WHAT IS REQUIRED>
Using the passage about asking cities questions on the web, answer the following in brief.
1. What are simple answers to basic questions said to be the foundational elements of?
2. Which word is described as hard to define today, especially in matters of public interest?
3. Which three mechanisms are listed that cities can use to satisfy the requirement?

Sunday, June 27, 2010

Questions I Should Be Able to Ask My City (On the Web)

It's too hard to ask a simple question about a city and get a simple answer.


This notion goes well beyond satisfying the need to know the answers. Our inability to ask basic questions about any city and provide simple answers is a much more profound shortcoming compared to just the answers themselves. Simple answers to basic questions are the foundational elements of more complex analyses.

When we rely on experts and representatives, elected or otherwise, to perform these analyses we expect accuracy and completeness. But how is this measured? No matter what the field of study, the answer has always been references, data sets, and peer review.

Today, especially in matters of public interest, the word "peer" is hard to define. All the more reason why satisfying the first two elements, references and data sets, is of paramount importance.

Cities should provide simple answers to basic questions.

Cities should provide simple answer to basic questions in a URL-addressable, well-formed, text format.

There are many mechanisms cities can use to satisfy this requirement; Web API, online spreadsheet, posted XML documents. Ideally, technology exists and can be integrated so that cities can answer questions via several of these mechanisms.

DATASET RECORDS>
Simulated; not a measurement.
{"formula": "BaCaBiBr", "space_group": "R-3m", "property": "electric field gradients and quadrupole couplings", "method": {"name": "r²SCAN+rVV10", "program": "dft", "known_error": "In our tests on 74 crystals, 83 quadrupole couplings of various elements lay typically 10% from the measured ones, and within 25% four times in five, though small ones can be far off."}, "notes": ["The gradients are for atoms at rest. Vzz is the tensor's principal value of largest size. A coupling is the size of eQVzz/h, for the isotope's tabulated quadrupole moment Q (Stone, IAEA, INDC(NDS)-0833, 2021, and for Bi arXiv:2503.19488). The gradients are calculated with harder PAW data than usual, which can change the gradients at elements other than Bi by about a tenth.", "Spin–orbit coupling is left out, which can move the gradients at and beside Bi. In our tests it moved some heavy elements' by next to nothing, and Bi's in Bi₂Se₃ by over half.", "The remaining notes are on the crystal's structure and ground state.", "Without spin–orbit coupling, the gap in r²SCAN+rVV10 of a compound of Pb, Bi or Po can be far wider than the real one, as it is in PbTe and Bi₂Te₃.", "With spin–orbit coupling a gap in r²SCAN+rVV10 is usually too narrow, so it needn't be nearer the real one than the gap without."], "structure": {"cell": {"a": 5.276, "c": 38.902}, "sites": [["Ba", "6c", 0, 0, 0.1084], ["Ca", "6c", 0, 0, 0.3035], ["Bi", "6c", 0, 0, 0.3874], ["Br", "6c", 0, 0, 0.1954]], "relaxed_in": "r²SCAN+rVV10", "starting_structure": "a calculated one from the Alexandria database"}, "values": {"sites": {"Ba": {"Vzz_1e21_V_per_m2": 0.81, "asymmetry": 0.0, "isotope": "137Ba", "quadrupole_coupling_size_MHz": 4.6, "highest_NQR_line_MHz": 2.3}, "Ca": {"Vzz_1e21_V_per_m2": 0.61, "asymmetry": 0.0, "isotope": "43Ca", "quadrupole_coupling_size_MHz": 0.598, "highest_NQR_line_MHz": 0.128}, "Bi": {"Vzz_1e21_V_per_m2": 0.196, "asymmetry": 0.0, "Vzz_axis": "along c (towards a neighbouring Ca)", "isotope": "209Bi", "quadrupole_coupling_size_MHz": 2.0, "highest_NQR_line_MHz": 0.334}, "Br": {"Vzz_1e21_V_per_m2": 0.55, "asymmetry": 0.0, "isotope": "79Br", "quadrupole_coupling_size_MHz": 4.1, "highest_NQR_line_MHz": 2.05}}}, "ground_state": {"method": "r²SCAN+rVV10", "program": "dft", "energy_above_hull_meV_per_atom": 24, "magnetic_order": "none"}, "notes_on_the_results": {"notes": ["By Löwdin's projections, Bi's p orbital along the axis of Vzz holds 1.43 electrons, and the two across it 1.43 each on average. These counts move charge from anions to cations, so they compare only between sites with like neighbours, and to about 0.03 electron. In our tests an imbalance of under 0.2 electron followed the gradient poorly."]}, "run_times": {"this_property": ["r²SCAN+rVV10 single point with electric field gradients (8 atoms, 144 k-points, 800 eV cutoff): 73 s on 4 vCPUs (AMD EPYC).", "r²SCAN+rVV10 single point (8 atoms, 144 k-points): 30 s on 4 vCPUs (Intel Xeon).", "Together these used 6.9 vCPU-minutes."]}}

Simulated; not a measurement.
{"formula": "ZnTa2O6", "space_group": "Imm2", "property": "refractive index and optical absorption", "method": {"name": "r²SCAN by independent particles, moved to HSE06's gap, without excitons, local fields, phonons or spin–orbit coupling", "program": "dft", "known_error": "In our tests on 54 crystals with direct gaps over 1.2 eV, it missed the refractive index measured below the gap by 3% on average, while Abbe numbers were about a quarter too high, and absorption near the edge was often only half the measured."}, "notes": ["The onsets share the error of HSE06's gap. In our tests on 35 oxides of early transition metals to which it gave over 4 eV, HSE06's gap was always wider than the measured one, mostly an edge of absorption, by 1.0 eV on average.", "The remaining notes are on the crystal's structure and ground state.", "In a wide-gap oxide of Ti, V, Nb, Ta, Mo or W, the gap in r²SCAN is typically 0 to 15% below the measured edge of absorption, by our tests."], "structure": {"cell": {"a": 5.625, "b": 7.483, "c": 5.152}, "sites": [["Zn", "2a", 0, 0, 0], ["Ta", "4d", 0, 0.2562, 0.468], ["O", "2a", 0, 0, 0.6196], ["O", "2b", 0, 0.5, 0.352], ["O", "8e", 0.2277, 0.1842, 0.1815]], "relaxed_in": "r²SCAN", "starting_structure": "a calculated one from the Alexandria database"}, "values": {"refractive_index_at_long_wavelengths": 2.15, "electronic_permittivity": 4.61, "refractive_index_at_589_nm": 2.21, "refractive_index_at_589_nm_by_polarisation": {"along a": 2.25, "along b": 2.23, "along c": 2.14}, "birefringence_at_long_wavelengths": 0.098, "birefringence_at_589_nm": 0.112, "abbe_number": 27, "onset_of_direct_absorption_at_1_per_μm_eV": 4.82, "onset_above_band_gap_eV": 0.36, "onset_of_direct_absorption_at_10_per_μm_eV": 5.07, "direct_absorption_at_589_nm_per_μm": 0, "efficiency_of_an_ideal_solar_cell_0.5_μm_thick_by_direct_absorption_percent": 0.0}, "ground_state": {"method": "r²SCAN", "program": "dft", "energy_above_hull_meV_per_atom": 47, "magnetic_order": "none"}, "notes_on_the_results": {"notes": ["Every transition is moved up by 1.07 eV, which makes the least direct gap 4.53 eV, as in HSE06. The band gap in HSE06 is 4.47 eV, and without phonons nothing is absorbed between the two.", "The transition across r²SCAN's least direct gap, at Γ, is weak: its Kane energy 2|p|²/m is 0.13 eV, as a mean over polarisations (0.40 along a, 0.00 along b and 0.00 along c). The first transition at that point whose mean Kane energy is 1 eV or more lies 0.64 eV higher.", "Some polarisation reaches 1 per μm at 4.67 eV, and at 4.88 eV all of them do, a spread of 0.21 eV. By axis, it is first reached at 4.67 eV along a, 4.88 eV along b and 4.83 eV along c.", "Up to 12 eV, the mean ε₂, smoothed, has a peak of 7.3 at 7.0 eV.", "Spin–orbit coupling, which is left out, narrows the band gap by 0.06 eV, but hardly changes the least direct one.", "The remaining notes are on the crystal's structure and ground state.", "The crystal lies 47 meV per atom above another structure of this formula, a measured one (COD 2002311) in space group Pbcn."]}, "run_times": {"this_property": ["HSE06 single point with band energies (9 atoms, 48 k-points, bands at 5 k-points): 11 s on 16 vCPUs (AMD EPYC).", "r²SCAN single point with independent-particle optics, 2 runs (9 atoms, 144 k-points): 14 s (1 k-point for the optics, 25 empty bands) and 3.0 min (36 empty bands) on 4 vCPUs (AMD EPYC).", "Together these used 16 vCPU-minutes."]}}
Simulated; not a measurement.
{"formula": "NH4K5Zn4Sn5S17", "space_group": "I-4m2", "property": "lattice thermal conductivity", "of": {"temperature_K": 600}, "method": {"name": "the phonons' Boltzmann equation by relaxation times, with three-phonon and isotope scattering, and wave-like tunnelling between branches, on forces from r²SCAN+rVV10", "program": "The DFT code and phono3py 4.13, with our own scripts for the force constants", "known_error": "In our tests near 300 K, some in PBEsol, crystals that were too anharmonic for this method or had imaginary modes came out at 0.3 to 4 times the measured value."}, "notes": ["Hydrogen's zero-point motion is large, and its effect on the force constants is left out.", "The values leave out spin–orbit coupling.", "The remaining notes are on the crystal's structure and ground state.", "The gap in r²SCAN+rVV10 is typically 20 to 30% too narrow, by our tests."], "caution": "Some of these results are doubtful; see the notes after them.", "values": {"conductivity_W_per_m_K": null}, "structure": {"cell": {"a": 13.813, "c": 9.343}, "sites": [["K", "2a", 0, 0, 0], ["K", "8g", 0.2636, 0.2636, 0], ["Zn", "8i", 0.1386, 0, 0.3583], ["Sn", "2c", 0, 0.5, 0.25], ["Sn", "8i", 0.224, 0, 0.7285], ["N", "2d", 0, 0.5, 0.75], ["H", "8i", 0.44, 0, 0.1855], ["S", "2b", 0, 0, 0.5], ["S", "8i", 0.2825, 0, 0.4886], ["S", "8i", 0.3585, 0, 0.9022], ["S", "16j", 0.1363, 0.1428, 0.7872]], "relaxed_in": "r²SCAN+rVV10", "starting_structure": "a measured one from the Crystallography Open Database"}, "ground_state": {"method": "r²SCAN+rVV10", "program": "dft", "energy_above_hull_meV_per_atom": 17, "magnetic_order": "none"}, "notes_on_the_results": {"notes": ["The conductivity isn't settled, since the fitted force constants give imaginary phonons, among them one of 60i cm⁻¹ at Γ, moving the atoms mostly perpendicular to c, with 83% of its kinetic energy on H, so the crystal is probably unstable at 0 K in this method.", "With the imaginary modes simply left out, phono3py gives 41 W/(m K) at 600 K, as a mean over directions, with principal values from 39 to 45. That is by relaxation times and tunnelling, and without four-phonon scattering. It may be far off, and counts as no value. In our test in DFT, five real crystals with modes of up to 110i cm⁻¹ came out at 0.3 to 1.9 times their measured conductivities.", "Its harmonic spectrum, by frozen waves, leaves it unsettled whether any mode is imaginary. The lowest came out at 67i cm⁻¹ at Γ."]}, "run_times": {"this_property": ["Drawing of randomly displaced supercells: 2 s on 4 vCPUs (AMD EPYC).", "r²SCAN+rVV10 single point, 44 runs: from 12 s (108 atoms, 2 k-points) to 2.1 min (180 atoms, 2×2×2 k-mesh) on 16 vCPUs (AMD EPYC), summing to 23 min.", "r²SCAN DFPT permittivity and Born charges with their ground state (36 atoms, 3×3×3 k-mesh, further k-points of its own for the field's response): 47 s on 16 vCPUs (AMD EPYC).", "phono3py, harmonic phonons, after a fit of force constants to given forces (36 atoms, 90 q-points): 2.2 min on 16 vCPUs (AMD EPYC).", "phono3py, phonon Boltzmann transport by relaxation times with three-phonon scattering, after a fit of force constants to given forces (36 atoms, 90 q-points): 3.0 min on 16 vCPUs (AMD EPYC).", "Together these used 7.8 vCPU-hours."]}}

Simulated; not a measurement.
{"formula": "Rb3Mn2SnCl9", "space_group": "P-3m1", "property": "effective masses", "method": {"name": "r²SCAN+U+rVV10 without spin–orbit coupling or phonons, as the bare bands' conductivity masses, averaged over each edge's carriers at 300 K", "program": "The DFT code and BoltzTraP2 26.3.1", "known_error": "We have no test on magnets, whose masses depend strongly on the functional and the U."}, "notes": ["A carrier's mass is the harmonic mean over directions.", "The distance to the next band is the least at one k-point, among the states within 0.1 eV of the edge.", "Spin–orbit coupling on its heavy atoms can change the masses markedly.", "The moments are held in their order, which a real crystal may have lost at 300 K. Another order, even of nearly the same energy, can halve or double a heavy mass.", "These masses can depend strongly on the U, and with the same U two codes differed by a quarter in one of our tests. Real carriers in such a crystal may hop as small polarons, which are left out.", "The remaining notes are on the crystal's structure and ground state.", "In our tests on five chlorides and bromides, the gap in r²SCAN with a U was up to 1.5 eV too narrow.", "r²SCAN+U+rVV10 can choose the wrong magnetic order, or give one to a crystal that really has none."], "structure": {"cell": {"a": 7.307, "c": 9.049}, "sites": [["Rb", "1a", 0, 0, 0], ["Rb", "2d", "1/3", "2/3", 0.3254], ["Mn", "2d", "1/3", "2/3", 0.8454], ["Sn", "1b", 0, 0, 0.5], ["Cl", "3e", 0.5, 0, 0], ["Cl", "6i", 0.174, 0.826, 0.6817]], "relaxed_in": "r²SCAN+U+rVV10 (U = 1.7 eV on Mn)", "starting_structure": "a calculated one from the Alexandria database"}, "values": {"electron_mass_mₑ": 0.88, "electron_masses_by_direction_mₑ": {"in the ab plane": 0.81, "along c": 1.0}, "electron_density_of_states_mass_mₑ": 1.3, "effective_density_of_conduction_states_at_300_K_per_cm3": 3.8e+19, "conduction_bottom_at": "A", "distance_to_the_next_conduction_band_of_its_spin_eV": 0.37, "hole_mass_mₑ": 1.4, "hole_masses_by_direction_mₑ": {"in the ab plane": 0.96, "along c": 7.0}, "hole_density_of_states_mass_mₑ": 2.2, "effective_density_of_valence_states_at_300_K_per_cm3": 8.5e+19, "valence_top_at": "K", "distance_to_the_next_valence_band_of_its_spin_eV": 1.21}, "ground_state": {"method": "r²SCAN+U+rVV10", "program": "dft", "energy_above_hull_meV_per_atom": 29, "magnetic_order": "antiferromagnetic"}, "run_times": {"this_property": ["r²SCAN+U+rVV10 single point with band energies, 5 runs (15 atoms, 100 k-points, spin-polarised): from 29 s (bands at 257 k-points) to 2.6 min (bands at 320 k-points) on 16 vCPUs, summing to 7.3 min.", "BoltzTraP2, band interpolation and Boltzmann transport (15 atoms, 8 bands, 388 irreducible k-points): 4 s on 4 vCPUs (Intel Xeon).", "Together these used 1.9 vCPU-hours."]}}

TASK RESPONSE>
1. More complex analyses.
2. "Peer."
3. Web API, online spreadsheet, and posted XML documents.